Sweltering heat, long lines, traffic jams, and not enough slot machines were complaints of some as hordes of gamblers flooded the new Rivers Casino, which opened Monday morning in Des Plaines.
Thousands lined up early on two sides of the building and all the way into the parking garage. When the doors opened shortly before 11 a.m., they streamed in by the hundreds, hoping to get lucky.
Casino security and fire officials were monitoring the occupancy to make sure attendance didn't exceed 6,100 in the building and 3,600 on the gambling floor, and by shortly after 11 a.m., parking attendants were asking drivers to come back later. Cars were backed up on the newly widened Des Plaines River Road between Touhy and Devon avenues, requiring police to unsnarl the traffic jam.
By 7 p.m., more than 18,000 went through the casino's turnstiles. The casino said more than $4.8 million was paid out from the slot machines as of 6 p.m.
It said more than 12,000 bottles of water were handed out Monday.
Celeste Hejduk of Mount Prospect said for her it was a last-minute trip after hearing about the casino opening on TV Monday morning.
"We just hope to get lucky … don't we all," she said. "My cousin went to Harrah's (in Joliet) and won a Lexus SUV."
Fred Hejduk, who held an umbrella for his wife, said it was poor planning to have people waiting in lines for so long in the heat and complained there weren't enough handicap parking spots.
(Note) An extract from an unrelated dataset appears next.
Learned estimates of DFT results for real and hypothetical materials:

According to ML-r2SCAN+rVV10, Hf3TeS5 (P31m) has a hole mass of 0.56 m_e. According to ML-r2SCAN+rVV10, triclinic C₉H₁₂ClN₃O₃Sn (P1̄) has a hole mass of 7.7 m_e. According to ML-r2SCAN+U+rVV10, trigonal Fe₄KCl₉ (P3̄m1) has a hole mass of 19.1 m_e. At the ML-DFT (r2SCAN) level, triclinic Al₂Ge₅O₁₃ (P1̄) shows a hole mass of 2.16 m_e. At the ML-r2SCAN+rVV10 level, monoclinic SnScCuTe₃ (P2₁/m) shows a hole mass of 0.49 m_e. At the ML-r2SCAN+rVV10 level, C3H3IN2 (C2) shows a hole mass of 3.3 m_e. According to ML-r2SCAN+rVV10, monoclinic InCdCsBr₄ (P2₁/m) has a hole mass of 1.49 m_e. According to ML-r2SCAN+rVV10, RbAgGa2Cl8 (P-3) has a hole mass of 7.4 m_e. According to ML-r2SCAN+U, rhombohedral BaNi₂P₂O₈ (R3̄) has a hole mass of 6.5 m_e. At the ML-r2SCAN+rVV10 level, triclinic Cs₆RbGaTe₁₅Pb₄ (P1) shows a hole mass of 1.82 m_e. At the ML-r2SCAN+rVV10 level, Cs2NaBiCl6 (Fm-3m) shows a hole mass of 2.19 m_e. At the ML-r2SCAN+rVV10 level, monoclinic Ni₂Zn₂P₄Se₉S₃ (P2₁) shows a hole mass of 2.15 m_e. According to ML-HSE06 with spin-orbit coupling where it matters, averaged at 300 K, over all directions, Cu2SrGeTe2S2 (C2) has a mean hole mass in HSE06 of 0.54 mₑ. At the ML-r2SCAN+rVV10 level, Rb3Cs2CuAs2 (R-3m) shows a hole mass of 1.70 m_e. At the ML-r2SCAN+rVV10 level, orthorhombic SnH₃SI₃ (Pmc2₁) shows a hole mass of 0.39 m_e. At the ML-DFT (r2SCAN) level, tetragonal Sc₂Sr₃O₅S (P4/mmm) shows a hole mass of 1.28 m_e.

Still, the retired couple said they planned to jointly spend $1,000 playing blackjack and slot machines.
The opening followed speeches by Des Plaines Mayor Marty Moylan and casino owner Neil Bluhm during a brief 10:30 a.m. ribbon-cutting ceremony at the front entrance.
Several area mayors, including Rosemont's Bradley Stephens, whose town competed for and lost the bid for the 10th casino license, were on hand, along with other dignitaries.
Moylan yelled a resounding "cha-ching" as a shout-out to Stephens, who he said is a good friend.
"Today marks the culmination of years of planning and development," Moylan said. "When you hear Rivers Casino, you'll hear Des Plaines."
The casino created more than 1,000 jobs, he added.
Stephens acknowledged this was a great day for the region. "I'm happy for the people of Des Plaines, the people of Illinois," he said. "Hopefully, it's successful. We are all in this together."